QXO's $17 billion acquisition of TopBuild was structured ~45% cash / ~55% stock at $505/share — a 23.1% premium. QXO stock fell on announcement as markets discounted dilution and leverage, even though the strategic story (becoming North America's #2 building products distributor) is compelling in a housing supply-constrained environment. Morgan Stanley ran point for QXO; Goldman and RBC advised TopBuild — a good example of bulge bracket vs. mid-cap mandate split in a large industrials deal.

Demonstrates M&A literacy: accretion/dilution dynamics, mixed consideration mechanics, and why markets react negatively to stock-heavy deals — exactly what interviewers probe in merger model discussions.

M&A / INDUSTRIALS

IB TECHNICAL QUESTION OF THE DAY

Q: Walk me through a basic LBO model (without the full financial statements).
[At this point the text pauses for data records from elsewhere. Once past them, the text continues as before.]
Properties predicted by machine learning (not first-principles results)

At the ML-r²SCAN level, Zr<sub>2</sub>Al<sub>2</sub>Ga<sub>5</sub>Co<sub>17</sub> [Im-3m, cubic] shows an E<sub>form</sub> of -0.20 eV/atom.
According to ML-r²SCAN+rVV10 with HSE06 band edges, Si<sub>Al</sub> in chalcopyrite AgAlTe<sub>2</sub> (in the growth that favours it most) (remark: further charges may be stable) has a formation energy for E<sub>F</sub> in the middle of the band gap of 0.87 eV.
At the ML-PBEsol level, Tm<sub>5</sub>Pb<sub>3</sub>Sb(104) surface [Amm2, orthorhombic] shows an E<sub>surf</sub> of 1.05 J m⁻².
At the ML-r²SCAN+rVV10 level, CaLa<sub>2</sub>YBi<sub>4</sub>(100) surface [P2/m, monoclinic] shows a work function of 4.28 eV.
At the ML-r²SCAN level, Er<sub>2</sub>CoZn<sub>3</sub>(10-11) surface [P6<sub>3</sub>/mmc, hexagonal] shows an E<sub>surf</sub> of 1.40 J m⁻².
At the ML-r²SCAN+rVV10 level, C-terminated MoC (0001) (tungsten carbide type) covered by Cd (0001) (remark: this method failed a lab check) shows an ideal work of separation (W<sub>sep</sub>) of 2.18 J m⁻².
According to an ML model of the study of a defect (r²SCAN+rVV10, against HSE06's band edges), Pb<sub>Mg</sub> in Mg<sub>3</sub>Se<sub>2</sub>S [Cc, monoclinic] (remark: further charges may be stable) has a defect formation energy at mid-gap under the most favorable growth conditions of 1.02 eV.
At the ML-r²SCAN level, Ba<sub>4</sub>Ge<sub>7</sub>BiP<sub>13</sub> [R-3, rhombohedral] (temperature: 300) shows a r2SCAN-BTE orientationally averaged lattice thermal conductivity at room temperature in the isotopically pure limit of 1.01 W/mK.
At the ML-r²SCAN with HSE06 band edges level, V<sub>Mg</sub> in double perovskite Ba<sub>2</sub>MgTeO<sub>6</sub> (in the growth that favours it most) (remark: further charges may be stable) shows a formation energy for E<sub>F</sub> in the middle of the band gap of 1.25 eV.
According to an ML model of a dielectric-dependent hybrid + spin-orbit coupling, a β-Al<sub>1.25</sub>In<sub>0.25</sub>Ga<sub>0.5</sub>O<sub>3</sub>/β-Al<sub>1.25</sub>In<sub>0.5</sub>Ga<sub>0.25</sub>O<sub>3</sub> heterostructure, strained to β-Al<sub>0.5</sub>Ga<sub>1.5</sub>O<sub>3</sub> (001) (remark: this method failed a lab check) has a valence band discontinuity ΔE<sub>v</sub> (positive if higher in the first layer) of -0.16 eV.
According to ML-r²SCAN+rVV10 with HSE06 band edges, Pb(111) on LaAlO3(10−10) (rhombohedral perovskite structure) has an electron barrier height of 1.59 eV.
At the ML-HSE06 + spin-orbit coupling level, a CdSe<sub>0.1875</sub>S<sub>0.8125</sub>/Mg<sub>0.75</sub>Hg<sub>0.25</sub>S heterostructure, strained to Zn<sub>0.8125</sub>Mg<sub>0.1875</sub>Se (001) (remark: this method failed a lab check) shows a conduction band discontinuity ΔE<sub>c</sub> (positive if higher in the second layer) of 0.49 eV.
According to ML-r²SCAN with HSE06 band edges, Nb<sub>F</sub> in CsMgNi<sub>3</sub>B<sub>6</sub>F<sub>27</sub> [Cmc2<sub>1</sub>, orthorhombic] (remark: further charges may be stable) has a trap level E<sub>t</sub> − E<sub>v</sub> (-1/0) of 5.49 eV.
According to ML-r²SCAN+rVV10, quasi-harmonic to first order, Si<sub>3</sub>Ge<sub>2</sub> [R-3m, rhombohedral] has an average linear CTE at room temperature (r2SCAN) of 4.5 ppm/°C.
According to ML-r²SCAN with HSE06 band edges, TaV2 on AlN(0001) (remark: this method failed a lab check) has an electron barrier height of 2.91 eV.
According to ML-r²SCAN+U, Li<sub>2</sub>FeO<sub>2</sub> [Immm, orthorhombic] has a bulk modulus of 94 GPa.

Step 1 — Assumptions: Set the Purchase Price (typically as an EBITDA multiple), the Debt/Equity split, the interest rate on Debt, and key operating drivers (revenue growth, EBITDA margins).

Step 2 — Sources & Uses: Build a schedule showing where the money comes from (PE equity check, new debt) and where it goes (equity purchase price, transaction fees, refinancing existing debt, minimum cash). The Investor Equity is the residual after debt and other adjustments.

Step 3 — Project Financials: Build out the Income Statement and a partial Cash Flow Statement down to Free Cash Flow, incorporating the interest expense on the debt you've put in place.

Step 4 — Debt Repayment: Use FCF, Beginning Cash, and a Minimum Cash assumption to determine how much Debt the company repays each year (mandatory amortization + optional cash sweep). The changing Debt balance feeds back into interest expense — a circular loop you model iteratively.

Step 5 — Exit and Returns: Assume an exit EBITDA multiple at end of holding period (typically 3–7 years). Exit Proceeds minus remaining Debt = Equity Proceeds. Divide by initial Investor Equity for Money-on-Money multiple; solve for IRR for the annualized return.

Key drivers: Purchase/Exit Multiples matter most. Leverage amplifies both gains and losses. Operating performance (EBITDA margins, cash conversion) determines how much debt gets paid down, directly impacting equity returns at exit.

Why it comes up: A staple in any IB interview touching Lev Fin, FSG, or generalist M&A — and with CD&R's Sealed Air LBO and the EA mega-buyout both active, interviewers are primed to probe LBO intuition right now. Nail all five steps in order.